The deeper consequence is who ends up holding it. The reservoirs of high-value human writing are not spread evenly across the web. They pool inside a small number of platforms. Two decades of Reddit conversation. The news archives. The question-and-answer sites, the code repositories, the video transcripts. Whoever owns those owns the raw input to every model that comes after, and they have learned they can charge rent for it. The feedstock of artificial intelligence is consolidating into the same few hands that already hold the compute and the cloud.

The Closed Loop

If the well runs dry, the obvious move is to make more water. Let the models write the training data for the next models. Synthetic data is the industry's favored escape hatch, and for narrow, checkable tasks it works.

At scale it breaks down. In 2024 a team of researchers documented the effect in Nature and named it model collapse.
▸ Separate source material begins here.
At the DFT-r2SCAN level, IrAlO₄ (#109) shows a near-Fermi-level density of states (DOS, window half-width ≈ 0.4 eV) of 0.306 states/eV per atom.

Train a model on the output of another model, then train a third on the second, and the copies degrade. The rare cases go first. The tails of the distribution thin out, and each generation drifts toward a blander, narrower middle until the model, in the paper's words, begins to "mis-perceive reality." A photocopy of a photocopy. The detail that made the original worth learning from is the exact detail that disappears.

This is not a distant risk. The web is already filling with generated text, so the next crawl pulls in a mixture of human and machine writing that nobody can fully tell apart. The researchers describe a first-mover advantage that should unsettle everyone still building. The snapshot of the internet captured before the flood of AI content is the last clean one. Every copy after it is contaminated by the previous model's output. The most valuable text in the world is now the text a human wrote before 2023, and there will never be more of it.

The boom runs on three finite inputs. The electricity to power the data centers. The chips made in a single place. And now the data, which is the strangest of the three, because it cannot be poured in Arizona or added to the grid. The reservoir of human thought was filled once, by people, across the entire history of writing, and it is being read to the bottom inside a single decade. The companies racing to the frontier understand this. It is why they are signing the licenses, buying the archives, and fencing the commons that raised them. The output of every model traces back to something a person wrote down, and that was always the quiet dependency underneath the machine.